After a childhood split between Missouri and Alabama, Black moved to Boston when she was 16. Her father is a minister and brought the family to town to work at a church. Black doesn’t play up her Southern roots, largely because she didn’t truly discover them until she moved east.
“A lot of people assume that because I’m from Missouri and Alabama, that’s why I have this connection to a more rootsy, country sound,” she says, “but I wasn’t exposed to that kind of music down there. I was exposed to it here. I feel like I’ve found my musical home in this music. I can say that it’s as close to a spiritual connection as I’ve ever had.”
“I listened to a lot of pop, but my parents wouldn’t let me listen to the radio when I was younger,” she adds. “And then it became I got 30 minutes a day that I could listen. I remember hearing ‘Centerfold’ [by Boston’s J. Geils Band] and thinking, ‘Oh, this is dirty.’ ”

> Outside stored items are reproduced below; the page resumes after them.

Estimated by a model fitted to DFT

zinc-blende GaP in F-43m, #216, molybdenum–silicon complex (Mo_Ga–Si_Ga) | ML-estimated HSE06 | pairing energy for neutral defects (positive = bound) 0.92 eV
β-Si3N4, arsenic–arsenic complex (As_N–As_Si) | ML-HSE06 | pairing energy for Fermi energy at the conduction band edge (positive = bound) 1.24 eV
sinoite (Si2N2O), molybdenum–vacancy complex (Mo_Si–V_Si) | ML-predicted HSE06 | pairing energy for Mo_Si^{0} + V_Si^{3-} -> (Mo_Si–V_Si)^{3-} (positive = bound) 1.85 eV
alpha-Al2O3, zirconium–beryllium complex (Zr_Al–Be_i) | ML-predicted HSE06 | pairing energy for neutral defects (positive = bound) 1.36 eV
wurtzite AlN, zinc–potassium complex (Zn_Al–K_i) | ML-estimated HSE06 | pairing energy for neutral defects (positive = bound) 5.56 eV
beta-Ga2O3, molybdenum–sodium complex (Mo_Ga–Na_Ga) | ML-estimated HSE06 | pairing energy for Fermi level at the host's own trapped hole's level (positive = bound) 0.31 eV
m-HfO2, barium–chromium complex (Ba_Hf–Cr_i) | estimated HSE06 | pairing energy for Fermi energy at the conduction band edge (positive = bound) -0.23 eV
cubic In2O3, boron–niobium complex (B_In–Nb_In) | ML-estimated HSE06 | pairing energy for B_In^{+} + Nb_In^{2+} -> (B_In–Nb_In)^{3+} (positive = bound) -0.09 eV
4H-SiC, fluorine–carbon complex (F_Si–C_i) | estimated HSE06 | pairing energy for Fermi energy at the valence band edge (positive = bound) 1.11 eV
tetragonal SrTiO3 in I4/mcm, Ta on Ti's site next to a vacancy of Sr | ML-estimated HSE06 | pairing energy for Fermi energy at the conduction band edge (positive = bound) -0.04 eV
diamond-cubic Ge in Fd-3m, In on Ge's site next to interstitial Fe | ML-estimated HSE06 | pairing energy for Fermi energy at the valence band edge (positive = bound) 0.47 eV
alpha-quartz SiO2 in P3_221, #154, potassium–lithium complex (K_i–Li_i) | ML-estimated HSE06 | pairing energy for K_i^{+} + Li_i^{+} -> (K_i–Li_i)^{2+} (positive = bound) -1.02 eV
BN in F-43m, Li on B's site next to Mn on B's site | ML-estimated HSE06 | pairing energy for neutral defects (positive = bound) 3.46 eV
monoclinic ZrO2 in P21/c, Cd on Zr's site next to Y on Zr's site | ML-HSE06 | pairing energy for Cd_Zr^{0} + Y_Zr^{0} -> (Cd_Zr–Y_Zr)^{0} (positive = bound) 0.88 eV
rutile SnO2 in P4_2/mnm, #136, molybdenum–tantalum complex (Mo_Sn–Ta_Sn) | ML-HSE06 | pairing energy for Mo_Sn^{0} + Ta_Sn^{+} -> (Mo_Sn–Ta_Sn)^{+} (positive = bound) 0.21 eV
GaSb-I, vacancy–copper complex (V_Sb–Cu_i) | ML-HSE06 | pairing energy for neutral defects (positive = bound) 1.53 eV
wurtzite GaN in P63mc, S on N's site next to interstitial Mn | ML-predicted HSE06 | pairing energy for Fermi energy at mid-gap (positive = bound) -0.69 eV
zinc-blende GaAs in F-43m, #216, lithium–zirconium complex (Li_Ga–Zr_Ga) | surrogate HSE06 | pairing energy for Li_Ga^{-} + Zr_Ga^{+} -> (Li_Ga–Zr_Ga)^{0} (positive = bound) 0.41 eV
anatase TiO2 in I41/amd, C on Ti's site next to S on O's site | ML-estimated HSE06 | pairing energy for C_Ti^{0} + S_O^{4+} -> (C_Ti–S_O)^{4+} (positive = bound) 2.49 eV
InGaZnO4 in P2/m, Li on Zn's site next to Si on Zn's site, an ordered alloy | surrogate HSE06 | pairing energy for neutral defects (positive = bound) 3.25 eV
wurtzite ZnO, tin–zirconium complex (Sn_Zn–Zr_Zn) | ML-predicted HSE06 | pairing energy for Sn_Zn^{+} + Zr_Zn^{2+} -> (Sn_Zn–Zr_Zn)^{3+} (positive = bound) -0.9 eV
monoclinic ordered Hf0.5Zr0.5O2 in Pc, #7, oxygen–chromium complex (O_Hf–Cr_i), long-range-ordered alloy | estimated HSE06 | pairing energy for neutral defects (positive = bound) 3.58 eV
zinc-blende InP, boron–selenium complex (B_In–Se_P) | ML-estimated HSE06 | pairing energy for B_In^{0} + Se_P^{+} -> (B_In–Se_P)^{+} (positive = bound) 0 eV
diamond cubic Si in Fd-3m, interstitial Na next to interstitial Ni | ML-predicted HSE06 | pairing energy for neutral defects (positive = bound) 0.06 eV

Later she gravitated toward ’90s country singers, particularly ones who stood out because of their songwriting, folks like Mary Chapin Carpenter. Her biggest influence by far was Bonnie Raitt, which is easy to believe when you hear her 2009 self-titled debut, credited as Amy Black and the Red Clay Rascals. Except for two originals, it featured all covers, such as “Angel From Montgomery,” “Hound Dog,” and “Folsom Prison Blues.”
Once Black decided she was serious about music, she wasted no time. On Craigslist, she teamed up with another fledgling musician and started to hone her singing skills at the local open-mike night in Groton, where she lived at the time. Fifty people came to her first official show she booked at the same venue. At the Bull Run in Shirley, 110 people showed up. And then she cracked the Boston market with gigs at Sally O’Brien’s in Somerville and Toad in Cambridge.
To hear Black tell it, things fell into place naturally after that. She started taking guitar lessons — she never played anything before that — in tandem with writing her own songs, which marked a pivotal shift. Suddenly she wasn’t just a singer, but rather an artist in her own right.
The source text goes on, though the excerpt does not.